Hello one and all... I hope you have had a marvellous few weeks, I think I have. I'm a little rusty at this so am going to ease myself in slowly with this week's animal Dipsochelys hololissa (Seychelles giant tortoise).

Once upon a time, the islands of the Indian Ocean were home to many isolated species of giant tortoise. However, during the heyday of seafaring, traders and explorers found that such creatures were great living larders, as they were easier to keep on board than say sheep or quorn-manufacturing facilities. And so, many species of giant tortoise were condemned to the maritime marmite of history.

Until a few years ago, the famous Galapagos giant tortoises, which are unrelated but another example of the tendancy for small animals to become large when isolated on islands, and the Aldabran giant tortoises (from Aldabra -- one of the Seychelles' closest island neighbours) were thought to be the only species left. However, zookeepers around the world have noticed some strange looking tortoises originally classified as "Aldabran". In the past eight years, as many as 40 Seychelles' giant tortoises have been identified and a breeding programme to rescue the species has been started. Individuals can live up to 150 years, continue to grow for the first 40 years of their lives, and can weigh more than 250 kg.
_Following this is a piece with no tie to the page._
0.2141, 0.7404], ["Al", 0.9933, 0.8088, 0.6656], ["N", 0.3242, 0.3245, 0.69], ["O", 0.7109, 0.4952, 0.8017], ["O", 0.0742, 0.0767, 0.9065], ["Al", 0.0895, 0.8213, 0.8432], ["O", 0.9885, 0.5014, 0.6397], ["N", 0.7582, 0.9495, 0.8763], ["Mg", 0.6584, 0.1579, 0.6691], ["O", 0.3526, 0.8628, 0.8002], ["O", 0.1924, 0.5515, 0.7937], ["O", 0.0443, 0.7204, 0.8089], ["Al", 0.1663, 0.2581, 0.7142], ["Al", 0.3798, 0.9047, 0.7605], ["O", 0.8843, 0.8534, 0.6892], ["O", 0.7917, 0.502, 0.7391], ["Al", 0.137, 0.9874, 0.7557], ["Mg", 0.6991, 0.3591, 0.8328], ["O", 0.003, 0.0021, 0.6415], ["Mg", 0.9834, 0.1243, 0.941], ["O", 0.6637, 0.8416, 0.9642], ["N", 0.5001, 0.4949, 0.6407], ["N", 0.1722, 0.3232, 0.9559], ["Mg", 0.1108, 0.2512, 0.8795], ["O", 0.4609, 0.1545, 0.6846], ["O", 0.3071, 0.6674, 0.9635], ["N", 0.6294, 0.1161, 0.9121], ["O", 0.0159, 0.6796, 0.9192], ["N", 0.6585, 0.4957, 0.6853], ["Al", 0.1534, 0.6701, 0.9429], ["Al", 0.6259, 0.5942, 0.8131], ["Mg", 0.3783, 0.191, 0.7212], ["Mg", 0.9838, 0.3001, 0.8302], ["N", 0.9776, 0.8044, 0.7479], ["O", 0.7928, 0.238, 0.849], ["N", 0.149, 0.3596, 0.6419], ["Mg", 0.8335, 0.9247, 0.8357], ["Al", 0.694, 0.041, 0.7306], ["O", 0.835, 0.1635, 0.6407], ["Mg", 0.5745, 0.7302, 0.8778], ["N", 0.4978, 0.9877, 0.6425]]}, "definitions": "The barrier for holes is the channel's valence edge less the insulator's, and that for electrons is the insulator's conduction edge less the channel's. By our own rule, the glass's valence edge passes over one filled level for every 20 anions, which in oxides usually puts it 0.2 to 0.7 eV under the highest, and with nitrogen can put it further. Its conduction edge passes over up to as many empty levels that are spread over fewer than ten atoms.", "run_times": ["r²SCAN and HSE06 on the channel's crystal (8 atoms): 8 s on 16 vCPUs (Intel Xeon).", "melt, quench and vibrations of the glass with PET-MAD, 6 runs (128 atoms): 2,380 to 2,779 s each on 4 vCPUs (AMD EPYC).", "r²SCAN relaxation of the glass in the DFT code, 6 runs (128 atoms): 133 to 356 s each on 16 vCPUs (AMD EPYC).", "levels of the glass in the DFT code, once with HSE06 and twice with dielectric-dependent PBE0, 6 runs (128 atoms): 205 to 365 s each on 16 vCPUs (AMD EPYC, Intel Xeon).", "melt and quench of the insulator on the channel with PET-MAD, 10 runs (303 atoms): 618 to 1,662 s each on 16 vCPUs (AMD EPYC, Intel Xeon).", "r²SCAN relaxation of the stack in the DFT code, 10 runs (399 atoms): 177 to 611 s each on 16 vCPUs (Intel Xeon)."]}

I like the genus name Dipsochelys (lit. thirsty tortoise [from Greek]), sounds like they're drunk. The picture shows an artists impression from 1875 of an Aldabran (left) and a Seychelles (right) giant tortoise. I like to imagine that the young man in the picture was just about to hide behind the tortoise but didn't get down in time to avoid being captured for all history in the artists painstakingly accurate depiction of 1870s Indian Ocean life.